I don’t know where anyone gets the idea that professors have summers off. I mean, I haven’t had to dress up every day, put on makeup, and fix my hair (so there’s that), but every day has been filled with tasks.
This summer brought some changes to my job — some new classes to teach. Some fears and disappointments. Some outright shocking situations.
Then I’ve had freelance work with multiple frustrations and clients missing deadlines (which meant the “hurry” part landed on me).
And I’ve been planning a writers’ conference.
On a few of these hot summer days, it all got to be too much. Moments of feeling completely overwhelmed. I won’t lie. I shed buckets of tears of fear and frustration and anger. And I felt inadequate to the tasks.
My kind husband took me for a few drives and let me cry and spout my fears, while he just listened. Then, in a break in my tirade against the unfair world, he would remind me that I’m capable of handling the new challenges.
I needed to slow down, breathe, and remember who I am.
I think about you all out there, my readers. The ones I don’t know. The ones who are new friends, like Terry, who met me at a conference last week and thanked me for both my book and this site. The old friends. All of you are facing your own challenges every day. I don’t know what might be going on in your life right now, but I want you to know that I’m thinking of you and saying a prayer for you.

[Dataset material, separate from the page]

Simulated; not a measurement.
{"formula": "Cr2Al", "space_group": "I4/mmm", "property": "Bader charges", "method": {"name": "r²SCAN, with Bader's analysis of the density", "program": "our DFT code", "known_error": "In our tests on over 100 crystals, our DFT code's and VASP's mean charges of an element differed by 0.01 e in the median, and by about 0.3 e at most, in perchlorates, where our DFT code's match a calculation with all the electrons."}, "notes": ["A Bader charge is not an oxidation state: in a salt it's usually smaller, and in an alloy it also counts how the atoms share the space.", "Our own script averages the atoms' charges, and gives any maximum of the density on a bond between two like atoms of a non-metal or metalloid to those atoms.", "Electrons between the atoms, as in an electride, count as an atom's unless the density has a maximum there.", "The remaining notes are on the crystal's structure and ground state.", "r²SCAN puts the magnetic metals Cr, Fe and Co too low in energy beside many of their compounds, so one that has been made can seem unstable, most of all where that element is among its competing phases.", "r²SCAN can give a metal moments that are too large, or that the real one lacks, and can choose the wrong order."], "values": {"mean_charges_e": {"Cr": -0.22, "Al": 0.44}, "mean_basin_volumes_Å3": {"Cr": 14.1, "Al": 11.9}}, "structure": {"cell": {"a": 3.01, "c": 8.852}, "sites": [["Cr", "4e", 0, 0, 0.3253], ["Al", "2a", 0, 0, 0]], "relaxed_in": "r²SCAN", "starting_structure": "a calculated one from the Materials Project"}, "ground_state": {"method": "r²SCAN", "program": "our DFT code", "energy_above_hull_meV_per_atom": 4, "magnetic_order": "antiferromagnetic"}, "run_times": {"this_property": ["Our DFT code, r²SCAN single point with Bader charges (6 atoms, 1,024 k-points, spin-polarised): 24 s on 4 vCPUs (Intel Xeon)."]}}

We’re all just trying to do this thing called life the best we can. If we’re people of faith (as I am), we know that everything is part of God’s bigger plan. That it all happens for a reason. That it’s all under control.
When I remember that, when I remember that this is all bigger than me, then I can trust that God will give me the strength to do what he’s called me to do. The task is not too big. Not when I remember who I am and whose I am.
My friends, whatever you’re facing today, you will not just survive but thrive.
We can get it done.
Message me on this site or write me at lindataylor5558{at}gmail.com and let me know how I can pray for you.
You’ve got so much going on, Linda. That writers’ conference sounds phenomenal! Will put you on my prayer list.
Linda you know we are praying for you with all the tremendous stresses you have on you right now. I am praying God will give you strength and peace and joy and hope. You do so much for so many and do most of it behind the scenes where people don’t see the toll it takes on you. You walk so gracefully through the day that most people can’t even see the huge load you are carrying. I just wanted to thank you for all that you do to help other and most of all i wanted to thank you for being my dear friend.
It was such a pleasure to meet you, Linda. My prayers are with you to get you through this stressful time. Take care.
Thank you for this post, Linda. We just retired from the pastorate and relocated so I have felt overwhelmed for weeks/months, but a new season is ahead. Miss when we lived nearby and could share our lives. Much love to you.